First, we assess finance depth in the context of the business model. That includes controllership, reporting, audit readiness, internal controls, treasury, tax, liquidity planning, FP&A, systems literacy and the ability to build a reliable fact base for decision-making. The question is not whether a candidate has touched these areas, but whether they have led them at the required level of complexity.
Second, we assess strategic and commercial contribution. Strong CFOs influence pricing, capital allocation, portfolio choices, investment cases and operating priorities. They can simplify complexity for boards and investors, translate financial insight into commercial action, and support a CEO without becoming either a passive reporter or an unconstructive gatekeeper.
Third, we look at transformation capability. Many finance leaders have managed stable functions; fewer have rebuilt one.

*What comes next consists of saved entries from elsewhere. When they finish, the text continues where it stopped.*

Relaxed point defects in Tl4P2O7 (P-3m1)

Each is one defect in a periodic cell, named by the atoms that it adds and removes. Nearby atoms may have rearranged, and its site needn't be the most stable one. Unless it was free, the lattice is the bulk crystal's, which may come from another functional.

One O vacancy (O41P12Tl24, charge +2), loosely relaxed in r2SCAN:
77
Lattice="8.717 5.0327 0 0 10.0655 0 0 0 14.8835" pbc="T T T"
O 3.045 5.419 0.099
O 8.466 14.798 0.142
Tl 0.027 3.305 0.224
Tl 5.872 3.651 0.452
Tl 2.641 8.224 0.466
P 5.174 10.441 1.133
P 8.648 5.033 1.739
P 2.872 5.085 1.679
O 0.109 1.499 1.911
O 1.636 4.22 1.854
O 4.571 9.296 1.857
O 5.852 11.534 1.872
O 4.142 4.369 2.115
O 1.155 9.273 2.171
O 7.337 4.491 2.287
O 2.736 6.483 2.267
Tl 2.686 1.974 3.24
Tl 5.558 6.526 3.247
Tl 0.182 6.753 3.275
Tl 2.904 8.647 4.39
Tl 5.887 13.304 4.407
Tl 8.453 8.279 4.454
O 2.844 3.57 5.318
O 1.281 10.784 5.332
O 4.189 5.719 5.417
O 1.645 5.807 5.431
O 5.881 8.592 5.396
O 4.55 10.756 5.372
O 7.09 10.807 5.387
O 8.671 13.653 5.436
O 7.473 5.832 5.455
P 0.015 0.023 5.828
P 2.892 5.017 5.8
P 5.832 10.06 5.805
Tl 2.908 1.693 6.982
Tl 5.778 6.701 7.046
Tl 8.714 11.753 7.036
O 2.912 4.892 7.415
O 0.136 10.125 7.438
O 5.824 10.07 7.419
Tl 0.03 3.336 7.832
Tl 2.901 8.402 7.84
Tl 5.813 13.419 7.846
P 2.912 4.989 9.036
P 5.827 10.058 9.026
P 0.047 10.082 9.058
O 2.987 6.468 9.386
O 7.094 9.323 9.449
O 7.522 14.308 9.406
O 4.135 4.2 9.485
O 1.598 4.348 9.47
O 8.657 6.509 9.486
O 4.557 9.332 9.452
O 1.342 9.418 9.507
O 5.82 11.519 9.461
Tl 5.865 6.895 10.44
Tl 8.592 11.608 10.43
Tl 3.174 11.597 10.46
Tl 0.238 3.226 11.634
Tl 5.99 3.617 11.649
Tl 2.764 8.107 11.639
O 7.113 10.783 12.647
O 5.825 8.59 12.657
O 4.568 10.804 12.728
O 4.24 5.354 12.82
O 1.715 5.651 12.868
O 7.576 5.741 12.905
O 0.401 8.753 12.866
P 5.852 10.05 13.012
P 2.925 4.936 13.439
O 1.273 1.018 13.497
O 2.685 3.421 13.475
P 0.092 10.101 13.481
Tl 5.77 6.764 14.338
Tl 8.665 11.727 14.337
Tl 3.218 11.567 14.521
O 5.942 10.012 14.728

One O vacancy (O41P12Tl24, charge +1, atomic moments summing to 0.6 μB), loosely relaxed in r2SCAN:
77
Lattice="8.717 5.0327 0 0 10.0655 0 0 0 14.8835" pbc="T T T"
O 8.542 14.861 0.052
Tl 0.041 3.267 0.221
Tl 5.918 3.461 0.455
Tl 2.816 8.336 0.454
P 5.293 10.381 1.316
P 2.888 5.061 1.552
P 8.689 5.027 1.659
O 1.601 4.294 1.813
O 0.07 1.492 1.9
O 4.118 4.274 1.984
O 4.818 9.152 2.044
O 6.154 11.377 2.046
O 2.86 6.466 2.145
O 1.23 9.312 2.079
O 7.409 4.414 2.206
Tl 2.713 2.017 3.166
Tl 5.544 6.462 3.231
Tl 0.291 6.701 3.238
Tl 2.971 8.693 4.339
Tl 5.975 13.213 4.342
Tl 8.396 8.228 4.393
O 2.783 3.589 5.312
O 1.284 10.734 5.332
O 4.543 10.738 5.336
O 7.076 10.823 5.425
O 4.189 5.696 5.455
O 1.656 5.858 5.462
O 7.487 5.877 5.501
O 5.892 8.591 5.451
O 8.593 13.656 5.469
P 2.875 5.023 5.821
P 5.82 10.065 5.823
P 0.005 0.022 5.855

We test evidence around ERP programmes, finance automation, shared services, data quality, KPI redesign, post-merger integration, cost reduction, working capital improvement and organisational redesign. In changing environments, these capabilities can matter as much as classic technical credibility.
Finally, we assess leadership under pressure. This is where a specialist search partner adds more value than a generic CFO headhunter. We look for judgement, resilience, candour, stakeholder influence, team-building ability and cultural range across geographies and operating styles. The best CFOs can challenge constructively, stay calm in ambiguity and create trust with boards, management teams and investors alike.